◆ **Text provided**
[Start of section]

Statistics – Math Intuition and Natural Motivation Behind t-Student Distribution

probability distributionsstatistics

I am trying to understand with basic mathematical background how the $t$-Student distribution is a "natural" pdf to define. A more accessible explanation than this post, or the daunting Biometrika paper by RA Fisher.

Background:

The central limit theorem states that if ${\textstyle X_{1},X_{2},…,X_{n}}$ are each a random sample of size ${\textstyle n},$ taken from a population with mean ${\textstyle \mu }$ and finite variance ${\textstyle \sigma ^{2}}$ and if ${\textstyle {\bar {X}}}$ is the sample mean, then the limiting form of the distribution of ${\textstyle Z=\left({\frac {{\bar {X}}_{n}-\mu }{\sigma /\surd n}}\right)}$ as ${\textstyle n\to \infty },$ is the standard normal distribution.

[End of section]

In one to three sentences, explain what the writer of the text on the t-Student distribution is trying to understand, and how the desired explanation should compare with "this post" and the Biometrika paper.

◆ **Data**
[Start of section]

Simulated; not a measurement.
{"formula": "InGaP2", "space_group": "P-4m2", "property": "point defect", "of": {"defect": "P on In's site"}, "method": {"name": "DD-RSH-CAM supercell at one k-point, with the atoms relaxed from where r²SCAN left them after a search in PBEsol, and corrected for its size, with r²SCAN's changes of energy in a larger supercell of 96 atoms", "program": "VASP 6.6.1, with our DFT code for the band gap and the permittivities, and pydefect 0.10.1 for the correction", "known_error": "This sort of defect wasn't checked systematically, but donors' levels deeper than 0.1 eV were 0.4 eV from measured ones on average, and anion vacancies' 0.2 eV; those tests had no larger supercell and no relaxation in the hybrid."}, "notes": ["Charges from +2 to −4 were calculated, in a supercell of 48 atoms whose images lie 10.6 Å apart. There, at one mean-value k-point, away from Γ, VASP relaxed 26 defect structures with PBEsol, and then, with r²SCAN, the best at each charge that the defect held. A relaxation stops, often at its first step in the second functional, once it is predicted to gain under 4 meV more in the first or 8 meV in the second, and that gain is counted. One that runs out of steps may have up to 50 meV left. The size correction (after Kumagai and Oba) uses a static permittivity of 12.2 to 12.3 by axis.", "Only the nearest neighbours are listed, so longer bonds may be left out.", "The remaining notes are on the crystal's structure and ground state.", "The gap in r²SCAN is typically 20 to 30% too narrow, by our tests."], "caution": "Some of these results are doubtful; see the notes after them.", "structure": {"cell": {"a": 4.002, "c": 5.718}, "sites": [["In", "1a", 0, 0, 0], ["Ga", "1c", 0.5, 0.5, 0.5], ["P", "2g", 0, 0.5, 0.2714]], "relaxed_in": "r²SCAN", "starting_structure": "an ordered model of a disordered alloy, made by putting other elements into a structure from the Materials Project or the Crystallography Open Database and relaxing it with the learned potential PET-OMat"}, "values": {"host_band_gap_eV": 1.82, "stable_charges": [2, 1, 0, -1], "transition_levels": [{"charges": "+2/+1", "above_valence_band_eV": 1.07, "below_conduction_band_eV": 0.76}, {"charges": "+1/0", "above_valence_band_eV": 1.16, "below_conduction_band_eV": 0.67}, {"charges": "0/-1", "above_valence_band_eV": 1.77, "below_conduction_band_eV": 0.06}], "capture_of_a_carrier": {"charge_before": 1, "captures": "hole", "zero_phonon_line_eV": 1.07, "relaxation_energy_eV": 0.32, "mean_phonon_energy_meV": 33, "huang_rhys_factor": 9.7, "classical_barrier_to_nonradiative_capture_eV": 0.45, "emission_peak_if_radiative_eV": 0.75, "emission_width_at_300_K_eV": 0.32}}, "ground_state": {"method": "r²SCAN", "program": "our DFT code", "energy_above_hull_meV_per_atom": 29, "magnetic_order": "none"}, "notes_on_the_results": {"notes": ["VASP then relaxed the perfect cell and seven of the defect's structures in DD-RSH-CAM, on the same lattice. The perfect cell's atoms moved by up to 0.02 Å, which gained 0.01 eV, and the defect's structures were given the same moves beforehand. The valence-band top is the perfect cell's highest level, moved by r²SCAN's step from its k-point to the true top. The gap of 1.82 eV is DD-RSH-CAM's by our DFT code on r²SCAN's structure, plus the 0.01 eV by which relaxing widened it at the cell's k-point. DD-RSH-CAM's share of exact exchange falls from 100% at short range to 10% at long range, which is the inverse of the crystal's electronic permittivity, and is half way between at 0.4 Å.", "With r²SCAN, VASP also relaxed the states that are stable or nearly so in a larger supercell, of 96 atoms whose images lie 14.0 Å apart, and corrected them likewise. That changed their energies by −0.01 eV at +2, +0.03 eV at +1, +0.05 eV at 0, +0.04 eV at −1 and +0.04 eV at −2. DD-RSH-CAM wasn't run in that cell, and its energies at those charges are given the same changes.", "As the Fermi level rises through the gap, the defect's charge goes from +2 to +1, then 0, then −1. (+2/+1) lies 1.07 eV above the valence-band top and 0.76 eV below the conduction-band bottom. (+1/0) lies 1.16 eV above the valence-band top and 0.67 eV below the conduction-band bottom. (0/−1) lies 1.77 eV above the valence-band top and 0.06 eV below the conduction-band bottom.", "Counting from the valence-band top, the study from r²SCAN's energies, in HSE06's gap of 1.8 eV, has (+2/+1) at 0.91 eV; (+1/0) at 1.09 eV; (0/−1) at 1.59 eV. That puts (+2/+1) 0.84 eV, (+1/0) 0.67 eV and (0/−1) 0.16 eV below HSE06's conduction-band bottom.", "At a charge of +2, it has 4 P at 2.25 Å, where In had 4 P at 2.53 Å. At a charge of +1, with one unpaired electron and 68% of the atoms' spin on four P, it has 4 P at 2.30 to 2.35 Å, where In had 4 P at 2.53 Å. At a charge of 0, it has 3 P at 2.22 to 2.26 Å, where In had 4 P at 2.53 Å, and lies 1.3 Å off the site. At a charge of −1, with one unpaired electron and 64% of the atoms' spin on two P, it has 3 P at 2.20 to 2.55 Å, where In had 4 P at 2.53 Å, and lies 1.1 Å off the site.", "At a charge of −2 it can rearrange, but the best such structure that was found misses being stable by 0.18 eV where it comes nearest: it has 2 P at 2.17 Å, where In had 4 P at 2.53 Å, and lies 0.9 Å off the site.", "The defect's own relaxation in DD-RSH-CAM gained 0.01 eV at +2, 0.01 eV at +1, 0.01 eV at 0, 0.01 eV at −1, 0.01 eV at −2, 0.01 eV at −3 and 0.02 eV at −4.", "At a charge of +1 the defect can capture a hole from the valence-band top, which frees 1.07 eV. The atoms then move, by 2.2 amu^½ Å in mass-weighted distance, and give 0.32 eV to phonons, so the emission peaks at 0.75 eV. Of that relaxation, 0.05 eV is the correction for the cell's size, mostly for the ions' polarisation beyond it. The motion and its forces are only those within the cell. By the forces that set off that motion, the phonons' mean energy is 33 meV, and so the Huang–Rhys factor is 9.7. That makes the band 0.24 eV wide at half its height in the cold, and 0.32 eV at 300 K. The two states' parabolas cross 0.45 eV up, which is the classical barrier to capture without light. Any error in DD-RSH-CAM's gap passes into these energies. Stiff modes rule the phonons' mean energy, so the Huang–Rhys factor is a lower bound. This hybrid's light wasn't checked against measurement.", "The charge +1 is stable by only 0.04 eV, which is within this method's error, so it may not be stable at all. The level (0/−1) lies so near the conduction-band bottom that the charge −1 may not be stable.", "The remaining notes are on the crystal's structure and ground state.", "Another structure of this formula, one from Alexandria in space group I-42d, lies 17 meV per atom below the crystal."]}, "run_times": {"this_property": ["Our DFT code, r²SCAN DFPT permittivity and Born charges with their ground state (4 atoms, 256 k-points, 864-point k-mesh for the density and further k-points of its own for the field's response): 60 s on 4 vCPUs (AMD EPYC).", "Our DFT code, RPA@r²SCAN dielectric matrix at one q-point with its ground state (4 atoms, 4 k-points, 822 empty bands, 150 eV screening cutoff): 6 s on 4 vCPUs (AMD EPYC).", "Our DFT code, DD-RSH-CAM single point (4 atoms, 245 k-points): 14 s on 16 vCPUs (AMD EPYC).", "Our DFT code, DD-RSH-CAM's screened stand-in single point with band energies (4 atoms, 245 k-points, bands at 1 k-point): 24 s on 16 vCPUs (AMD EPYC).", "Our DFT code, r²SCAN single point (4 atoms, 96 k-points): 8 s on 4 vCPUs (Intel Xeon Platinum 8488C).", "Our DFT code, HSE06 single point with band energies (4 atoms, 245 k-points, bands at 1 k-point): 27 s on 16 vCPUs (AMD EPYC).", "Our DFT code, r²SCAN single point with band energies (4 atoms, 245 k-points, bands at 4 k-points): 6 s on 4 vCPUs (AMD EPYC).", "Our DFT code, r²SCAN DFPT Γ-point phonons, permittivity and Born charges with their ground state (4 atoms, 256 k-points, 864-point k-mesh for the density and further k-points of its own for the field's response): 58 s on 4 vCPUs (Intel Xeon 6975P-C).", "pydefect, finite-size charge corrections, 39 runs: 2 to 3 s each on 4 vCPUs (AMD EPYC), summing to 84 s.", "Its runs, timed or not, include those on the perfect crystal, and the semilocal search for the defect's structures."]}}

[End of section]

◆ **Response box**
The writer is trying to understand, with basic mathematical background, how the t-Student distribution is a "natural" pdf to define. The desired explanation should be more accessible than the post mentioned or the Biometrika paper by RA Fisher, which the writer calls daunting.